The majority of this month and the coming few may be spent talking about the best theatrical films released in 2025, but that does not mean there were not any noteworthy, straight-to-streaming movies released this year.
On the contrary, one of 2025’s biggest films premiered first on Netflix with no theatrical run beforehand, and the same goes for one of this year’s best holiday comedies. Even “Predator: Badlands,” the acclaimed seventh installment in the “Predator” franchise, had a streaming counterpart released this year that deserves to be honored right alongside it.
There were, of course, a number of movies released this year by Netflix, Prime Video and other streamers that were given small, limited theatrical runs before they made their wider, global streaming premieres. This list is not for those films. Instead, here are the five best straight-to-streaming movies of 2025.

“KPop Demon Hunters” (Netflix)
Might as well just get this one out of the way now, right? Netflix’s “KPop Demon Hunters” is not just the biggest streaming movie of the year, there is also a strong case to be made that it is the best. Directors Maggie Kang and Chris Appelhans’ animated adventure about a demon-hunting K-pop girl group who are forced to face off against a rival, demonic boy band is a real blast.
The music is great. The animation is beautiful and fun. The humor is spot-on, and the film itself never misses a beat or overstays its welcome. “KPop Demon Hunters” knows exactly what it is and what it wants to be. There is no question as to why it has landed so well with viewers. It is the closest to a no-brainer that you will find on this list.

“Jingle Bell Heist” (Netflix)
Speaking of Netflix originals that know exactly what they are, “Jingle Bell Heist” is a crime comedy that finds the right balance between charming romance and slick genre fun. Directed by frequent Mike Flanagan cinematographer Michael Fimognari, this holiday gem about a pair of clever strangers (played by Connor Swindells and Olivia Holt) who team up to rob a London department store is as good as any holiday-themed Netflix original that has come along in recent years.
Swindells and Holt prove to be an effective duo on screen together, and “Jingle Bell Heist” provides all of the romantic and crime genre thrills that you could want from it. The film is, in many ways, the platonic ideal of a straight-to-streaming movie: humble and yet immensely endearing.

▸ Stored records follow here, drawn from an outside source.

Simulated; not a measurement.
{"formula": "Ga4As3N", "space_group": "P-43m", "property": "shifts of the vibrations at Γ with pressure", "method": {"name": "harmonic modes at Γ, from force constants by perturbation theory in r²SCAN, in cells with 2% less and more volume, with the shape and atoms relaxed", "program": "The DFT code, with our own scripts for the modes and their slopes", "known_error": "In our only test on a metal, Sb, the slope was nearly twice the measured one, while in 14 insulators without moments, half of 62 measured slopes, all under 10 cm⁻¹ per GPa, were met within 0.4."}, "notes": ["A Grüneisen parameter is −d ln ν/d ln V, and a slope is that times the frequency over the bulk modulus, both at zero pressure and 0 K.", "In our tests, two codes' Grüneisen parameters differed by up to 0.15 for lines above 170 cm⁻¹, and mostly by up to 0.4 for those from 90 to 150, and none under 90 was compared. For a line near 90 cm⁻¹ that pressure softens fast, they were −5.9 and −4.4.", "The k-points can move a metal's low modes far: in our tests a denser mesh raised one by half in one metal, and made a large imaginary one real in another."], "caution": "Some of these results are doubtful; see the notes after them.", "values": {"highest_mode_slope_cm-1_per_GPa": 8.4, "highest_mode_gruneisen_parameter": 1.68, "least_gruneisen_parameter_of_modes_from_50_cm-1": -0.9, "modes": [{"frequency_cm-1": 94, "symmetry": "T1", "allowed_in": "neither Raman nor infrared", "gruneisen_parameter": -0.9, "slope_cm-1_per_GPa": -0.9, "kinetic_energy_and_motion": "Ga 57%, As 43%; turns Ga₄N groups"}, {"frequency_cm-1": 97, "symmetry": "T2", "allowed_in": "Raman and infrared", "gruneisen_parameter": 0.2, "slope_cm-1_per_GPa": 0.2, "kinetic_energy_and_motion": "Ga 65%, As 33%; bends Ga₄N groups"}, {"frequency_cm-1": 240, "symmetry": "A1", "allowed_in": "Raman", "gruneisen_parameter": 1.39, "slope_cm-1_per_GPa": 3.8, "kinetic_energy_and_motion": "Ga 100%; stretches Ga–N symmetrically"}, {"frequency_cm-1": 242, "symmetry": "T2", "allowed_in": "Raman and infrared", "gruneisen_parameter": 1.54, "slope_cm-1_per_GPa": 4.2, "kinetic_energy_and_motion": "As 74%, Ga 26%; stretches Ga–As"}, {"frequency_cm-1": 256, "symmetry": "E", "allowed_in": "Raman", "gruneisen_parameter": 0.88, "slope_cm-1_per_GPa": 2.5, "kinetic_energy_and_motion": "Ga 100%; bends Ga₄N groups"}, {"frequency_cm-1": 257, "symmetry": "T1", "allowed_in": "neither Raman nor infrared", "gruneisen_parameter": 1.71, "slope_cm-1_per_GPa": 5.0, "kinetic_energy_and_motion": "As 57%, Ga 43%; stretches Ga–As"}, {"frequency_cm-1": 263, "symmetry": "T2", "allowed_in": "Raman and infrared", "gruneisen_parameter": 1.23, "slope_cm-1_per_GPa": 3.7, "kinetic_energy_and_motion": "Ga 51%, As 48%; stretches Ga–As"}, {"frequency_cm-1": 442, "symmetry": "T2", "allowed_in": "Raman and infrared", "gruneisen_parameter": 1.68, "slope_cm-1_per_GPa": 8.4, "kinetic_energy_and_motion": "N 96%; stretches Ga–N antisymmetrically"}], "bulk_modulus_GPa": 88}, "structure": {"cell": {"a": 5.374}, "sites": [["Ga", "4e", 0.2226, 0.2226, 0.2226], ["As", "3c", 0, 0.5, 0.5], ["N", "1a", 0, 0, 0]], "relaxed_in": "r²SCAN", "starting_structure": "an ordered model of a disordered alloy, made by putting other elements into a structure from the Materials Project or the Crystallography Open Database and relaxing it with the learned potential PET-OMat"}, "ground_state": {"method": "r²SCAN", "program": "dft", "energy_above_hull_meV_per_atom": 221, "magnetic_order": "none"}, "notes_on_the_results": {"notes": ["If it's really a metal, free electrons largely hide the infrared lines.", "A separate calculation of its harmonic spectrum, by frozen waves, found no imaginary mode at its own wavevectors.", "The remaining notes are on the crystal's structure and ground state.", "The ground state's bands, in r²SCAN, touch or overlap only slightly, and that functional can close a real gap."]}, "run_times": {"this_property": ["r²SCAN relaxation in a fixed cell, 3 runs (8 atoms, 9×9×9 k-mesh, 2 steps): 8 to 9 s each on 16 vCPUs (AMD EPYC), summing to 26 s.", "r²SCAN DFPT Γ-point phonons with their ground state, 3 runs (8 atoms, 9×9×9 k-mesh): 3.2 to 4.3 min each on 16 vCPUs (AMD EPYC), summing to 11 min.", "Together these used 3.0 vCPU-hours."]}}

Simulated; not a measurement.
{"formula": "Cs2PtH4", "space_group": "P4_2/mnm", "property": "Seebeck coefficient against doping and temperature", "of": {"carriers": "electrons"}, "method": {"name": "Boltzmann equation at a constant relaxation time, on HSE06's bands with spin–orbit coupling, as our own script fitted them to its levels and r²SCAN's", "program": "The DFT code and BoltzTraP2 26.3.1", "known_error": "In our only tests with gaps over 1 eV in r²SCAN, on three oxides and TiCoSb, whose gaps reach 2.2 eV, it fell short of all 14 measured coefficients, typically by a third."}, "notes": ["BoltzTraP2 interpolated the bands from 139 k-points that symmetry leaves distinct, and misses further points near the edges by about 2 meV.", "Each mass is that of one parabolic band with as many electrons and the same conductivity or Seebeck coefficient.", "The values without an axis are for grains of all orientations side by side.", "While one sign of carrier conducts, the coefficient depends on how the relaxation time changes with energy, and not on its length. The second set of values has scattering in proportion to the density of states, which in doped crystals missed measurements by more, nearly always falling short, and sometimes had the wrong sign.", "Doping only moves the Fermi level in the static crystal's bands, which is crude at 10²¹ per cm³. Phonon drag and polarons are left out, and whether the crystal can be so doped or so heated isn't calculated.", "The remaining notes are on the crystal's structure and ground state.", "The gap in r²SCAN is typically 20 to 30% too narrow, by our tests.", "With spin–orbit coupling a gap in r²SCAN is usually too narrow, so it needn't be nearer the real one than the gap without."], "caution": "Some of these results are doubtful; see the notes after them.", "structure": {"cell": {"a": 6.195, "c": 8.779}, "sites": [["Cs", "4d", 0, 0.5, 0.25], ["Pt", "2a", 0, 0, 0], ["H", "4e", 0, 0, 0.1878], ["H", "4f", 0.1883, 0.1883, 0]], "relaxed_in": "r²SCAN", "starting_structure": "a calculated one from the Materials Project"}, "values": {"net_doping_per_cm3": [1e+18, 1e+19, 1e+20, 1e+21], "seebeck_coefficient_microvolt_per_K": {"300 K": [-710, -512, -314, -121], "600 K": [-773, -575, -376, -181], "900 K": [-806, -607, -409, -211]}, "seebeck_coefficient_with_scattering_by_density_of_states_microvolt_per_K": {"300 K": [-682, -484, -290, -114], "600 K": [-765, -567, -369, -179], "900 K": [-809, -611, -413, -219]}, "seebeck_coefficient_by_axis_microvolt_per_K": {"a": {"300 K": [-706, -508, -309, -114], "600 K": [-762, -564, -366, -168], "900 K": [-794, -595, -397, -198]}, "c": {"300 K": [-747, -549, -354, -181], "600 K": [-838, -639, -441, -243], "900 K": [-858, -660, -461, -258]}}, "conductivity_over_relaxation_time_1e18_per_ohm_m_s": {"300 K": [0.013, 0.13, 1.3, 12], "600 K": [0.011, 0.11, 1.1, 10], "900 K": [0.0098, 0.098, 0.98, 9.4]}, "conductivity_over_relaxation_time_by_axis_1e18_per_ohm_m_s": {"a": {"300 K": [0.018, 0.18, 1.8, 15], "600 K": [0.014, 0.14, 1.4, 13], "900 K": [0.012, 0.12, 1.2, 11]}, "c": {"300 K": [0.0036, 0.036, 0.36, 3.8], "600 K": [0.0047, 0.047, 0.48, 5.2], "900 K": [0.0056, 0.056, 0.57, 6.0]}}, "fermi_level_above_the_conduction_band_bottom_eV": {"300 K": [-0.16, -0.1, -0.04, 0.04], "600 K": [-0.36, -0.24, -0.12, 0.02], "900 K": [-0.58, -0.4, -0.22, -0.02]}, "conductivity_mass_in_electron_masses": {"300 K": [2.1, 2.1, 2.2, 2.4], "600 K": [2.6, 2.6, 2.6, 2.7], "900 K": [2.9, 2.9, 2.9, 3.0]}, "seebeck_mass_in_electron_masses": {"300 K": [5.3, 5.3, 5.3, 4.6], "600 K": [4.4, 4.4, 4.3, 4.1], "900 K": [3.7, 3.7, 3.7, 3.5]}, "highest_power_factor_over_relaxation_time_1e10_W_per_m_K2_s": {"300 K": 19, "600 K": 34, "900 K": 42}, "doping_at_that_power_factor_per_cm3": {"300 K": 5e+20, "600 K": 1e+21, "900 K": 1e+21}, "seebeck_coefficient_at_that_power_factor_microvolt_per_K": {"300 K": -177, "600 K": -181, "900 K": -211}, "gap_of_these_bands_eV": 4.08}, "ground_state": {"method": "r²SCAN", "program": "dft", "energy_above_hull_meV_per_atom": 0, "magnetic_order": "none"}, "notes_on_the_results": {"notes": ["The bands are r²SCAN's, corrected by a fit to HSE06's own levels at 40 k-points. Near the edges the fit misses a point that is left out of it by about 4 meV, on average.", "The bands have a gap of 4.08 eV, against a gap of 3.29 eV in r²SCAN with spin–orbit coupling.", "Within 0.3 eV of their bottom, the conduction bands have minima at a point near k = (0.32, 0.32, 0) (4 valleys). Here k is in the reciprocal axes of the conventional cell. Valleys with a barrier of under 15 meV between them count as one.", "The highest power factor is sought among the dopings of 10¹⁷ to 10²¹ per cm³ that give the coefficient the carriers' own sign, and leave the Fermi level within 0.5 eV of the gap. At 600 and 900 K it is still rising at one of those limits."]}, "run_times": {"this_property": ["r²SCAN+SOC single point with band energies, 6 runs (14 atoms, 36 k-points): from 6 s (bands at 6 k-points) to 31 s (bands at 104 k-points) on 16 vCPUs (AMD EPYC), summing to 83 s.", "Gaussian-process model of a hybrid's correction to the bands, 3 runs: 1 to 2 s each on 4 vCPUs (AMD EPYC), summing to 4 s.", "HSE06+SOC single point with band energies, 2 runs (14 atoms, 18 k-points, light settings): 56 s (bands at 15 k-points) and 84 s (bands at 19 k-points) on 16 vCPUs (AMD EPYC).", "BoltzTraP2, band interpolation and Boltzmann transport (14 atoms, 11 bands, 139 irreducible k-points): 4 s on 4 vCPUs (AMD EPYC).", "BoltzTraP2, band interpolation and search for valleys (14 atoms, 11 bands, 139 irreducible k-points): 3 s on 4 vCPUs (AMD EPYC).", "Together these used 60 vCPU-minutes."]}}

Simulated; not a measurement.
{"formula": "MgGe2O5", "space_group": "P-1", "property": "point defect", "of": {"defect": "interstitial O"}, "method": {"name": "HSE06 supercell at one k-point, with the atoms held where r²SCAN left them after a search in PBEsol, and corrected for its size", "program": "VASP 6.6.1, with our DFT code for the band gap and the permittivities, and pydefect 0.10.1 for the correction"}, "notes": ["Charges from +2 to −2 were calculated, in a supercell of 80 atoms whose images lie 9.6 Å apart. There, at one mean-value k-point, away from Γ, VASP relaxed 16 defect structures with PBEsol, and then, with r²SCAN, the best at each charge that the defect held. A relaxation stops, often at its first step in the second functional, once it is predicted to gain under 4 meV more in the first or 8 meV in the second, and that gain is counted. One that runs out of steps may have up to 50 meV left. The size correction (after Kumagai and Oba) uses a static permittivity of 10.5 to 12.9 by axis.", "Each charge's spin was chosen at a k-point that splits degenerate levels, and in PBEsol unless another came close there, so a higher one may be the true one. Only its likeliest places were calculated, so a lower one may have been missed. Only the nearest neighbours are listed, so longer bonds may be left out.", "The remaining notes are on the crystal's structure and ground state.", "The gap in r²SCAN is typically 20 to 30% too narrow, by our tests."], "caution": "Some of these results are doubtful; see the notes after them.", "structure": {"cell": {"a": 5.081, "b": 5.491, "c": 6.727, "alpha": 105.87, "beta": 97.64, "gamma": 111.55}, "sites": [["Mg", "2i", 0.3628, 0.7321, 0.2604], ["Ge", "1a", 0, 0, 0], ["Ge", "1b", 0, 0, 0.5], ["Ge", "2i", 0.3083, 0.678, 0.7593], ["O", "2i", 0.0087, 0.356, 0.1507], ["O", "2i", 0.1215, 0.9542, 0.2504], ["O", "2i", 0.2847, 0.8559, 0.5776], ["O", "2i", 0.3122, 0.359, 0.6218], ["O", "2i", 0.408, 0.1965, 0.0045]], "relaxed_in": "r²SCAN", "starting_structure": "a guess, made by putting other elements into another crystal's structure, and relaxing or resizing it with learned potentials"}, "values": {"host_band_gap_eV": 4.66, "stable_charges": [2, 1, 0, -1, -2], "transition_levels": [{"charges": "+2/+1", "above_valence_band_eV": 0.94, "below_conduction_band_eV": 3.72}, {"charges": "+1/0", "above_valence_band_eV": 1.0, "below_conduction_band_eV": 3.66}, {"charges": "0/-1", "above_valence_band_eV": 2.89, "below_conduction_band_eV": 1.77}, {"charges": "-1/-2", "above_valence_band_eV": 3.24, "below_conduction_band_eV": 1.42}]}, "ground_state": {"method": "r²SCAN", "program": "our DFT code", "energy_above_hull_meV_per_atom": 33, "magnetic_order": "none"}, "notes_on_the_results": {"notes": ["VASP then ran HSE06 on five of the defect's structures and on the perfect cell, with the atoms held. Those are the states that were stable in r²SCAN or might become so, and the hybrid hasn't tested any other charge. The valence-band top is the perfect cell's highest level, moved by r²SCAN's step from its k-point to the true top, and the gap of 4.7 eV is HSE06's by our DFT code.", "As the Fermi level rises through the gap, the defect's charge goes from +2 to +1, then 0, then −1, then −2. (+2/+1) lies 0.94 eV above the valence-band top and 3.72 eV below the conduction-band bottom. (+1/0) lies 1.00 eV above the valence-band top and 3.66 eV below the conduction-band bottom. (0/−1) lies 2.89 eV above the valence-band top and 1.77 eV below the conduction-band bottom. (−1/−2) lies 3.24 eV above the valence-band top and 1.42 eV below the conduction-band bottom.", "Counting from the valence-band top, the study from r²SCAN's energies, in the same gap, has (+2/+1) at 0.73 eV; (+1/0) at 1.08 eV; (0/−1) at 2.76 eV; (−1/−2) at 3.30 eV.", "At a charge of −2, it has 1 Ge at 1.79 Å and 2 Mg at 2.01 to 2.16 Å, and one O atom has moved 1.1 Å away from it. At a charge of −1, with one unpaired electron and 66% of the atoms' spin on one O, it has 1 Ge at 1.89 Å, 2 O at 2.05 to 2.22 Å and 2 Mg at 2.06 to 2.33 Å, and one O atom has moved 0.8 Å away from it. At a charge of 0, it has 1 O at 1.53 Å. At a charge of +1, with one unpaired electron and 86% of the atoms' spin on two O, it has 1 O at 1.39 Å. At a charge of +2, it has 2 O at 1.44 to 1.47 Å.", "At a charge of +1, HSE06 leaves a force of 2.0 eV/Å, net of any in the perfect cell, on an atom, so that state might gain up to some tenths of an eV by relaxing.", "The charge +1 is stable by only 0.03 eV, which is within this method's error, so it may not be stable at all. In the study in r²SCAN, the last hole at a charge of +2 is bound hardly more deeply, if at all, than one that traps itself in the perfect crystal, which gains 0.91 eV with its self-interaction avoided. So it may belong or pass to the host, and that charge may not be stable. HSE06 often makes so wide a gap too narrow, by a few tenths of an eV or, in the widest, by over 2 eV, so levels may lie further from one edge or both than is given, and one just inside the true gap may be missed.", "The remaining notes are on the crystal's structure and ground state.", "Learned potentials relaxed some other structures of this formula and put them higher, and DFT didn't calculate them, so one may still be lower."], "on_the_method": {"known_error": "This sort of defect wasn't checked systematically, but donors' levels deeper than 0.1 eV were 0.3 eV from measured ones on average, and anion vacancies' 0.5 eV."}}, "run_times": {"this_property": ["Our DFT code, r²SCAN single point (16 atoms, 60 k-points): 7 s on 4 vCPUs (AMD EPYC).", "Our DFT code, HSE06 single point with band energies (16 atoms, 48 k-points, bands at 1 k-point): 63 s on 16 vCPUs (AMD EPYC).", "Our DFT code, r²SCAN single point with band energies (16 atoms, 120 k-points, bands at 4 k-points): 7 s on 16 vCPUs (AMD EPYC).", "Our DFT code, r²SCAN DFPT Γ-point phonons, permittivity and Born charges with their ground state (16 atoms, 60 k-points, further k-points of its own for the field's response): 37 s on 16 vCPUs (AMD EPYC).", "pydefect, finite-size charge corrections, 19 runs: 2 to 3 s each on 4 vCPUs (AMD EPYC), summing to 47 s.", "Its runs, timed or not, include those on the perfect crystal, and the semilocal search for the defect's structures."]}}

“Deep Cover” (Prime Video)
“Deep Cover” immediately cemented itself as one of this year’s streaming gems when it premiered on Amazon’s Prime Video in June, and it has held onto that title in the months since then. Director Tom Kingsley’s comedic thriller about a trio of improv actors (played by Bryce Dallas Howard, Orlando Bloom and Nick Mohammed) who are recruited by the police into an undercover London operation takes itself just seriously enough, which is to say not very much.
An absurdist screwball comedy crossed with a modest action movie, “Deep Cover” wins you over with both its breezy, light-on-its-feet tone and its perfectly-pitched lead performances from Bloom, Howard and Mohammed. Like “Jingle Bell Heist,” the film does not leave much of a lasting impression beyond a generally fond feeling, but sometimes that is enough.

“Eenie Meanie” (Hulu)
Here is a low-budget crime thriller that has no business being as good as it is. Writer-director Shawn Simmons’ “Eenie Meanie” follows a reformed getaway car driver (Samara Weaving) who is pulled back into her old, criminal lifestyle by the troublemaker childhood sweatheart (Karl Glusman) she just can’t seem to quit. The resulting film is an open-hearted, violent heist dramedy that wears its debt to certain crime fiction writers — namely, Elmore Leonard — proudly on its sleeve.
The film itself is undeniably flawed but also entertaining and, in its final act, unexpectedly moving. There are times throughout when “Eenie Meanie” adopts an unconvincing kind of Tarantino imitation, but it finds its footing in its closing 20 minutes, thanks in no small part to the winning performances given by Weaving and supporting players Andy Garcia and Steve Zahn.

“Predator: Killer of Killers” (Hulu)
Few would have predicted heading into 2025 that we would leave the year with not just one but two great new “Predator” films. That is exactly what director Dan Trachtenberg delivered this year, though, when he released “Predator: Killer of Killers” on Hulu in June and “Predator: Badlands” in theaters in November. You can take your pick between which of the two is better, but for the purposes of this list, it is “Killer of Killers” that gets the spotlight this time.
Trachtenberg’s ingenious, animated sci-fi anthology film introduces viewers to warriors from three very different cultures and historical periods and follows them as they each endure their own encounters with Predators. The ensuing action sequences are as thrilling as any the “Predator” franchise has ever produced, and the film’s fourth and final act feels impressive in the moment and only more so the further away from “Killer of Killers” you get. It is one of the year’s best animated films, and among the best straight-to-streaming originals you could have watched in 2025.